_Page excerpt_:
== Segment start ==
On Sunday night the NSA scored a major PR win in the form on a highly-favorable `60 Minutes` interview with NSA Director Keith Alexander. I did not watch the segment for the same reasons I avoid reality TV centering around people yelling at people for the sake of people yelling at people.
Predictably, this `60 Minutes` interview was a waste of time.
[Dylan Byers at Politco opened his criticism][1] with a look at the failings of the news program:
> CBS’s “60 Minutes” has had a terrible year: Lara Logan’s now-retracted Benghazi report was the sort of black mark that will take the news-magazine years to live down. Charlie Rose’s interview with Amazon founder Jeff Bezos, about his drone delivery plans, was panned as fawning and promotional.
He went on to state how laughable John Miller’s interview with the NSA Director came off.
[Derek Mead at Motherboard was a bit more on point][2], ending his article with:
> It’s no surprise that a guy who was once the FBI’s PR man would be sympathetic towards the national security world, but by presenting such a soft and one-sided report—literally one-sided, as there wasn’t a single outside source, which is appallingly shoddy journalism for such a contentious story—60 Minutes did its viewers a disservice.
Mead’s post also can serve as a good overview of the things you *will not* learn from the `60 Minutes` interview.
== Segment end ==
_Exercise aim_:
Using the page excerpt above on the `60 Minutes` NSA interview, please mark each statement yes if the excerpt agrees with it or no if it does not, and quote the deciding words exactly: (a) the writer of the excerpt watched the segment; (b) Charlie Rose's interview with Jeff Bezos was panned as promotional; (c) the `60 Minutes` report drew on several outside sources, according to Derek Mead.

_Data_:
== Segment start ==
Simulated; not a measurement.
{"formula": "LaAuSn", "space_group": "F-43m", "property": "electronic permittivity and Born charges", "method": {"name": "HSE06 perturbation theory, with the ions held, on the structure from r²SCAN", "program": "dft", "known_error": "In our tests of HSE06 on 19 crystals without moments, the electronic permittivity was typically 2% from the measured one, and at worst 35% too low."}, "notes": ["The indices and the reflectance, at normal incidence, hold well below the gap and above the vibrations, and the polarisability is by Clausius and Mossotti's relation.", "The structure's stability wasn't tested in HSE06.", "The remaining notes are on the crystal's structure and ground state.", "The ground state's two gaps alone don't show whether spin–orbit coupling has inverted the bands.", "In an intermetallic compound, boride, carbide or silicide of a transition metal, the gap in r²SCAN can be too wide as well as too narrow.", "With spin–orbit coupling a gap in r²SCAN is usually too narrow, unless the bands are inverted, so it needn't be nearer the real one than the gap without."], "caution": "Some of these results are doubtful; see the notes after them.", "values": {"electronic_permittivity": 22.7, "refractive_index": 4.77, "principal_refractive_indices": [4.769, 4.769, 4.769], "birefringence": 0.0, "reflectance_below_the_gap": 0.427, "electronic_polarisability_Å3_per_formula_unit": 17.7, "electronic_permittivity_tensor": [[22.7, 0, 0], [0, 22.7, 0], [0, 0, 22.7]], "born_charges_e": [{"site": "La", "mean": 1.31}, {"site": "Au", "mean": -0.61}, {"site": "Sn", "mean": -0.7}]}, "structure": {"cell": {"a": 6.967}, "sites": [["La", "4a", 0, 0, 0], ["Au", "4c", 0.25, 0.25, 0.25], ["Sn", "4b", 0.5, 0.5, 0.5]], "relaxed_in": "r²SCAN", "starting_structure": "a calculated one from the Open Quantum Materials Database"}, "ground_state": {"method": "r²SCAN", "program": "dft", "energy_above_hull_meV_per_atom": 0, "magnetic_order": "none"}, "notes_on_the_results": {"notes": ["Where the gap without exact exchange is narrow or closed, as it is here, HSE06's electronic permittivity can be far off.", "Spin–orbit coupling more than halves the gap in r²SCAN, so these values, which leave it out, may be far off."]}, "run_times": {"this_property": ["HSE06 single point (3 atoms, 5×5×5 k-mesh): 8 s on 16 vCPUs (AMD EPYC).", "HSE06 DFPT permittivity and Born charges with their ground state (3 atoms, 5×5×5 k-mesh, 8×8×8 non-uniform k-mesh for the field's response in a reduced basis, 3×3×3 k-mesh for the exact exchange in that response): 1.9 min on 16 vCPUs (AMD EPYC).", "Together these used 32 vCPU-minutes."]}}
== Segment end ==
_Response for this exercise_:
(a) No: "I did not watch the segment"
(b) Yes: "was panned as fawning and promotional"
(c) No: "there wasn’t a single outside source"